Innovative Business Solutions Through Virtualisation Technologies

Virtualisation Explained
| Back |

Virtualisation as a concept represents the latest and most significant revolution in the Information Technology infrastructure arena this decade.

Virtualisation technologies have been available on the open market for several years now. Initially targeted at the development and test sector, it allowed developers to reduce the amount of physical kit required for development and test. Now a proven technology, virtualisation can be found reliably running the critical systems in many major corporations the world over. The benefits of virtualisation are being realised by more and more organisations as the virtual infrastructure and utility computing paradigms are explored. Amongst these benefits are massive cost savings, improved system reliability and decreased downtime to name just a few.

 

Virtualisation works by untangling the dependence that the operating system has to its host hardware. This is done by producing portable 'virtual servers' which can easily be moved between dissimilar hardware with no re-configuration work required.

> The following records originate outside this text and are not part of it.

DFT results

VMg3N2Se2 [Cmcm]
functional: r2SCAN+rVV10
formation energy from the elements: -1.27 eV/atom

Al5N6 [Imm2]
functional: r²SCAN
formation energy from the elements: -1.29 eV/atom

VLa6N [P4/nmm]
functional: the learned potential PET-OMATPES, at its own relaxed structure and not DFT's
equilibrium volume predicted by a machine-learned interatomic potential: 30.01 Å^3/atom
formation energy from a machine learning potential at its own optimized geometries: -0.339 eV/atom
energy relative to competing phases from a machine-learning potential at its own optimized geometries: 57 meV/atom

Tc2W2H3(010) surface [Pbam]
functional: r²SCAN
γ_surf: 2.14 J m-2

Rb4Ba6Ni5Ir5O30 [R-3m]
functional: r²SCAN
formation energy from the elements: -1.62 eV/atom

CrMn2O6(110) surface [P42/mnm]
functional: r²SCAN
γ_surf: 1.08 J m-2

ZnBe2Se3 [P61]
functional: r2SCAN+rVV10
mass per unit volume: 4.73 g/cm^3
E_compound − E_competing phases: 20 meV/atom
cohesive energy Ec: 3.81 eV/atom

aluminium oxyhydroxide (AlO(OH)) [Pmn21]
functional: r2SCAN+rVV10
shear elastic modulus: 152 GPa
Young's modulus: 355 GPa
measured: shear modulus 145.2 GPa (single crystal, Brillouin scattering)

RuNb2O5 [Cm]
functional: r²SCAN
net magnetic moment μ: 0.00 μB/atom

Co3NiPt5 [I4mm]
functional: r²SCAN
net magnetic moment μ: 1.00 μB/atom

Ni3SnO5 [P21/m]
functional: r2SCAN+U+rVV10
formation energy from the elements: -1.44 eV/atom

Fe3Si4B [I4/mcm]
functional: r²SCAN
mass per unit volume: 5.28 g/cm^3
E_compound − E_competing phases: 384 meV/atom
cohesive energy Ec: 4.75 eV/atom
DOS at EF: 0.26 per eV per atom

scandium sesquisulfide (Sc2S3) [Fddd]
functional: r²SCAN
mass per unit volume: 2.89 g/cm^3
E_compound − E_competing phases: -126 meV/atom
cohesive energy Ec: 5.58 eV/atom
measured: density 2.91 g/cm³, cohesive energy 5.71 eV per atom (heats of formation)

Cu3ZnFe8O16 [P1]
functional: r2SCAN+U
shear elastic modulus: 58 GPa
Young's modulus: 157 GPa

Y2SrF8 [C2/m]
functional: r2SCAN+rVV10
net magnetic moment μ: 0.00 μB/atom

Al2FeMn [I-4m2]
functional: r²SCAN
bulk modulus B: 126 GPa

What's more, a single physical server can run multiple virtual servers, each with it's own unique identity, hardware resources and operating system instance - just like a physical server. The number of virtual servers a host can support depends very much on the specification of the hardware, but a ratio of 10:1 is easily achievable using standard hardware.

Virtual servers, although running on the same hardware are totally isolated from one another. Should one virtual server fail due to an operating system problem for example, the others remain unaffected. On the other hand, virtual servers can communicate with each other just like physical servers on the network.